Problem:
Use the text on factorials to answer these questions.
(a) What value does 0! have by convention?
(b) What does the text say to do with common factors in factorial fractions, rather than expanding fully?
(c) In how many ways can n distinct objects be arranged in a row?
*** Reading text Section Begins ***
By convention, 0! = 1. This is not arbitrary — it makes combinatorial formulas consistent when r = n or r = 0.

Calculating Factorials

Small factorials to memorise:
0! = 1 1! = 1 2! = 2 3! = 6 4! = 24 5! = 120
6! = 720 7! = 5040 8! = 40320 9! = 362880 10! = 3628800

Example: Calculate 7! step by step.
7! = 7 × 6 × 5 × 4 × 3 × 2 × 1 = 7 × 720 = 5040

Shortcut: 7! = 7 × 6! = 7 × 720 = 5040. Use previously known values.

Simplifying Factorial Fractions

Factorials often appear as fractions. Cancel common factors rather than expanding fully — this avoids enormous numbers.

Example: Simplify 8!/5!
8!/5! = (8×7×6×5!)/(5!) = 8×7×6 = 336

Example: Simplify 10!/(7! × 3!)
= (10×9×8×7!)/(7! × 6) = (10×9×8)/6 = 720/6 = 120

Arrangements of n Distinct Objects

The number of ways to arrange n distinct objects in a row is n!. This is because there are n choices for the first position, (n−1) for the second, and so on.

Arrangements of n distinct objects in a row = n!
*** Reading text Section Ends ***
*** The data Section Begins ***
Bi 4.14 4.636 18.524
Se 1.592 5.531 18.932

A (201) slab (15 Bi, 6 S and 15 Se atoms), relaxed in r2SCAN+rVV10 with the first 15 atoms held:
36
Lattice="4.266 0 0 -2.133 15.5329 0 0 0 28.9825" pbc="T T F"
Bi 2.133 8.174 11.429
Se 2.133 0.9 11.621
Se 0 10.013 12.296
Se 0 3.593 12.971
Bi 2.133 11.852 13.163
Se 0 13.738 13.869
Bi 0 0.945 13.97
S 2.133 7.216 14.185
Bi 2.133 4.493 14.829
S 2.133 1.77 15.473
Bi 0 8.041 15.688
Se 2.133 10.781 15.789
Bi 0 12.666 16.495
Se 0 5.392 16.687
Se 2.133 14.505 17.362
Se 2.133 5.222 7.693
Se 0 14.229 8.027
Bi 0 6.949 8.143
S 0 2.562 8.821
Se 2.133 9.35 8.875
Bi 0 11.543 9.468
Bi 2.133 15.346 9.552
Bi 2.133 3.388 10.226
S 2.133 12.783 10.618
Se 0 6.282 10.767
Bi 2.133 0.793 18.061
Se 2.133 8.19 18.057
Se 0 2.677 19
Bi 2.133 5.618 19.031
S 0 11.589 19.246
Bi 0 8.837 20.131
Bi 2.133 12.249 20.615
S 0 6.151 20.666
Se 0 15.339 20.895
Bi 0 1.463 21.387
Se 2.133 9.785 21.852

A (51-3) slab (25 Bi, 10 S and 25 Se atoms), relaxed in r2SCAN+rVV10 with the first 24 atoms held:
60
Lattice="12.2505 0 0 0.0683 12.6326 0 0 0 25.1113" pbc="T T F"
Se 6.212 7.962 10.703
Bi 8.957 7.275 10.903
Se 1.476 1.029 11.239
S 11.748 6.495 11.24
Bi 12.179 3.796 11.374
Se 8.319 4.476 11.568
Bi 2.228 10.792 11.568
Bi 4.46 5.156 11.763
S 4.89 2.457 11.897
Se 2.913 7.923 11.898
Bi 7.682 1.677 12.234
Se 10.426 0.99 12.433
Se 6.955 11.559 12.872
Bi 9.7 10.872 13.072
Se 2.219 4.626 13.408
S 0.241 10.093 13.409
Bi 0.671 7.394 13.543
Bi 2.903 1.757 13.737
Se 9.062 8.074 13.737
Bi 5.203 8.753 13.932
S 5.633 6.054 14.066
Se 3.655 11.521 14.067
Bi 8.425 5.275 14.403
Se 11.169 4.588 14.602
Bi 0.121 3.048 6.995
Se 6.47 10.124 7.203
Se 1.627 0.912 7.438
Bi 3.586 10.533 7.651
S 3.564 7.945 7.798
Bi 6.196 7.291 8.059
Se 9.08 6.465 8.218
Se 5.408 4.597 8.719
Bi 8.043 3.959 8.816
Se 0.967 10.156 9.049
S 10.944 2.971 9.111
Se 7.874 0.794 9.255
Bi 3.329 1.853 9.402
Bi 1.502 7.492 9.484
Bi 10.575 0.336 9.593
Se 2.091 4.368 9.783
Bi 7.032 10.786 9.805
S 4.332 11.661 9.853
Se 9.773 10.033 10.325
Se 7.622 2.538 14.935
Se 2.955 8.153 15.44
Bi 10.323 1.85 15.499
S 0.858 0.881 15.629
Bi 6.675 11.975 15.648
Bi 3.483 5.162 15.92
Bi 1.809 10.777 15.922
Se 9.381 11.758 15.998
Se 4.418 2.448 16.157
S 6.327 9.461 16.181
Bi 9.136 8.553 16.458
Se 11.875 7.894 16.607
Se 8.239 6.047 17.064
Bi 11.328 5.282 17.186
S 1.545 4.493 17.523
Bi 2.347 1.513 17.648
Se 3.581 11.685 17.804

A (312) slab (25 Bi, 10 S and 25 Se atoms), relaxed in r2SCAN+rVV10 with the first 21 atoms held:
60
Lattice="9.3163 0 0 3.2909 14.4746 0 0 0 26.4965" pbc="T T F"
Bi 3.004 5.829 11.107
S 8.353 2.521 11.292
Bi 5.673 1.976 11.389
Se 9.497 6.313 11.799
Bi 4.004 10.65 12.209
S 10.64 10.105 12.305
Bi 6.674 6.797 12.49
Se 2.832 3.42 12.771
Se 6.768 12.066 12.859
Bi 9.677 12.626 13.043
Se 3.27 13.186 13.228
Se 3.915 7.358 13.315
Bi 9.39 3.981 13.596
S 5.423 0.673 13.782
Bi 2.743 0.128 13.878
Se 6.567 4.465 14.288
Bi 10.39 8.801 14.698
S 7.71 8.257 14.794
Bi 3.744 4.949 14.979
Se 9.218 1.571 15.261
Se 3.838 10.218 15.348
Se 10.77 10.74 7.404
Bi 4.105 10.946 7.41
S 6.995 13.636 7.398
Bi 6.265 0.055 7.524
Se 9.255 0.868 7.789
Se 8.737 7.169 7.814
Bi 2.655 1.792 8.151
Se 5.51 2.465 8.397
Bi 5.504 8.172 8.515
S 1.999 4.367 8.836
Bi 8.83 4.891 9.411
Bi 9.79 9.084 9.395
S 4.254 11.978 9.764
Bi 6.907 12.594 9.824
Se 3.177 8.403 9.934
Se 9.708 13.754 10.305
Bi 9.208 0.155 10.404
Se 5.693 5.191 10.42
Se 6.746 9.261 10.614
Se 2.83 0.65 10.762
Se 10.322 5.516 15.725
Bi 6.766 10.59 15.684
Se 9.636 11.327 15.797
Bi 6.376 1.978 16.279
S 5.873 13.253 16.305
Bi 7.158 6.408 16.833
Se 3.66 2.491 16.977
Bi 12.226 13.245 16.989
S 4.618 6.405 17.236
Bi 9.902 3.053 17.446
Se 10.499 8.151 17.731
Bi 3.918 8.988 17.791
Se 9.763 14.275 17.923
Se 6.872 9.29 18.141
Se 7.372 3.789 18.235
Bi 3.332 0.156 18.298
Bi 9.71 10.577 18.537
Se 0.65 0.555 18.911
S 2.883 11.478 18.901

A (31-2) slab (20 Bi, 8 S and 20 Se atoms), relaxed in r2SCAN+rVV10 with the first 15 atoms held:
48
Lattice="9.3163 0 0 0.8869 12.2183 0 0 0 26.5601" pbc="T T F"
Se 3.435 3.347 11.456
Bi 0.526 2.872 11.806
Se 6.934 2.397 12.155
Bi 4.169 1.047 12.932
S 5.949 5.892 13.128
Se 9.744 7.619 13.253
Bi 6.986 8.616 13.274
Se 4.163 9.46 13.28
Bi 1.34 10.304 13.286
Se 7.897 11.302 13.307
S 1.489 0.809 13.432
Bi 3.269 5.655 13.628
Se 0.505 4.305 14.405
Bi 6.912 3.83 14.755
Se 4.003 3.355 15.104
S 2.457 4.402 7.666
Bi 9.342 3.824 7.966
Se 6.127 2.785 8.344
Bi 3.406 2.256 8.848
Se 0.45 1.448 9.145
Bi 6.857 0.743 9.978
Se 6.881 8.058 10.223
S 8.863 5.042 10.274
Se 3.282 6.722 10.478
Bi 0.569 7.706 10.52
Se 1.459 10.42 10.525
S 5.232 12.171 10.487
Bi 6.085 5.353 10.564
Bi 4.202 9.291 10.554
S 7.906 1.588 16.131
Bi 1.329 2.227 16.068
Se 6.837 8.383 16.128
S 3.157 6.737 16.156
Bi 4.186 9.286 16.343
Se 1.102 9.831 16.349
Bi 7.76 11.109 16.265
Se 5.026 12.145 16.306
Bi 0.642 6.677 17.055
Se 6.973 4.969 17.303
Bi 4.166 4.694 17.84
Se 1.227 4.129 18.107
Bi 7.516 2.307 18.615
Se 1.314 0.639 18.966
Bi 1.359 10.282 18.989
Bi 4.929 12.13 19.008
Se 4.038 9.251 19.055
Se 7.951 11.661 19.091
S 4.97 2.481 19.201

A (511) slab (25 Bi, 10 S and 25 Se atoms), relaxed in r2SCAN+rVV10 with the first 24 atoms held:
60
Lattice="12.6328 0 0 1.7066 12.7607 0 0 0 25.5864" pbc="T T F"
Bi 9.226 2.471 10.99
Bi 10.684 7.289 11.327
Bi 0 0 11.392
S 11.923 2.706 11.391
Se 6.41 4.465 11.395
Se 0.853 6.38 11.392
Se 7.929 8.296 11.389
S 2.417 10.054 11.393
Bi 3.656 5.472 11.457
Bi 5.114 10.29 11.794
Se 2.866 0.289 12.109
Se 7.872 11.527 12.757
Bi 5.624 1.527 13.072
Bi 7.082 6.345 13.41
S 8.321 1.762 13.473
Se 2.809 3.521 13.477
Bi 12.687 4.527 13.539
Se 9.885 5.436 13.474
Se 4.328 7.351 13.472
S 11.448 9.11 13.475
Bi 10.738 11.816 13.474
Bi 1.512 9.345 13.876
Se 13.604 12.105 14.192
Se 4.271 10.583 14.839
Se 1.022 6.06 7.411
Bi 11.191 7.033 7.43
Se 0.719 0.558 8.721
Bi 13.077 3.491 9.079
Se 11.633 9.08 9.146
Bi 1.715 8.201 9.221
Se 10.076 5.365 9.252
S 2.97 3.535 9.403
S 6.044 10.895 9.359
Bi 3.439 0.859 9.465
Bi 7.036 6.524 9.53
Se 4.572 7.611 9.714
Bi 8.525 11.507 10.029
Se 6.402 1.405 10.072
Se 11.524 12.567 10.6
S 7.876 8.361 15.264
Bi 3.509 5.455 15.55
Se 13.346 6.36 15.641
S 4.919 1.058 15.731
Bi 2.288 1.322 15.689
Bi 7.125 11.092 15.748
Se 11.773 2.661 15.797
Bi 9.134 3.876 15.78
Se 6.381 4.85 15.833
Bi 10.551 8.5 16.015
Se 9.966 11.302 16.245
Se 13.39 9.505 16.875
Bi 13.142 12.191 16.958
Bi 6.863 7.212 17.403
Bi 3.796 9.96 17.436
Se 2.634 3.372 17.469
Bi 12.664 4.491 17.538
Se 9.873 5.858 17.496
S 4.239 7.289 17.515
S 2.903 12.715 17.783
Se 6.474 10.218 18.252

Ga 16.434 0.006 9.126
Ga -1.997 3.529 9.089
Ga 18.489 3.548 9.133
Ga 14.395 3.555 9.081
Ga -4.103 7.103 9.089
Ga 0.003 7.109 9.051
Ga 12.331 7.122 9.069
Ga 16.442 7.108 9.085
Ga -6.153 10.667 9.08
Ga -2.053 10.665 9.068
Ga 2.057 10.671 9.06
Ga 6.162 10.691 9.067
Ga 10.274 10.697 9.086
Ga 14.375 10.688 9.087
Ga -8.213 14.228 9.082
Ga -4.107 14.224 9.062
Ga 0.001 14.226 9.071
Ga 4.117 14.236 9.102
Ga 8.219 14.238 9.133
Ga 12.316 14.251 9.137
Ga 2.064 17.789 9.098
Ga 0.023 21.337 9.06
Ga 6.166 17.783 9.199
Ga 10.278 17.931 9.299
Ga 8.329 21.297 9.296
Sb 12.061 20.786 11.314
Ga 4.098 0.019 11.373
Ga 8.208 0.008 11.472
Ga 1.976 3.505 11.459
Ga 6.164 3.571 11.451
Ga 10.266 3.56 11.497
Ga 14.384 3.555 11.539
Ga -4.094 7.095 11.546
Ga 0.002 7.093 11.509
Ga 4.094 7.104 11.49
Ga 8.212 7.118 11.5
Ga 12.325 7.119 11.525
Ga 16.441 7.108 11.543
Ga -6.152 10.665 11.536
Ga -2.055 10.659 11.526
Ga 2.049 10.658 11.518
Ga 6.141 10.659 11.523
Ga 10.27 10.689 11.544
Ga 14.375 10.685 11.545
Ga -4.114 14.226 11.52
Ga -0.01 14.221 11.528
Ga 16.427 14.223 11.538
Ga -10.251 17.831 11.511
Ga -6.162 17.783 11.476
Ga -2.062 17.786 11.506
Ga -0.023 21.336 11.517
Ga -1.974 3.502 11.554
Ga 18.489 3.539 11.586
Ga 4.099 14.219 11.561
Ga 8.177 14.203 11.584
Ga 12.308 14.255 11.592
Ga 2.04 17.783 11.556
Ga 4.05 21.332 11.577
Ga 6.145 17.768 11.654
Ga 10.215 17.931 11.786
Ga 8.257 21.238 11.788
Te 4.106 2.368 12.676
Te 2.061 5.885 12.743
Te -6.195 20.176 12.707
Te 0.032 2.343 12.827
Te 8.201 2.377 12.751
Te 12.306 2.372 12.785
Te 16.408 2.374 12.85
Te 20.565 2.389 12.843
Te -2.035 5.905 12.795
Te 6.159 5.922 12.759
Te 10.261 5.927 12.781
Te 14.371 5.931 12.808
Te 18.484 5.931 12.835
Te -4.103 9.478 12.811
Te 0.001 9.467 12.79
Te 4.096 9.46 12.79
Te 8.208 9.48 12.79
Te 12.321 9.484 12.81
Te 16.43 9.487 12.809
Te -6.156 13.038 12.808
Te -2.064 13.035 12.798
Te 2.033 13.022 12.806
Te 6.125 12.992 12.84
Te 14.379 13.047 12.837
Te -8.193 16.605 12.779
Te -4.118 16.609 12.777
Te -0.029 16.593 12.802
Te 12.362 16.646 12.834
Te -10.197 20.199 12.78
Te -2.087 20.16 12.778
Te 1.984 20.152 12.837
Te 10.261 13.036 12.854
Te 8.163 16.508 12.904
Te 4.056 16.574 12.866
Te 6.043 20.159 12.893
Te 9.787 19.917 13.506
*** The data Section Ends ***
Output for this task:
(a) 1
(b) Cancel them.
(c) n!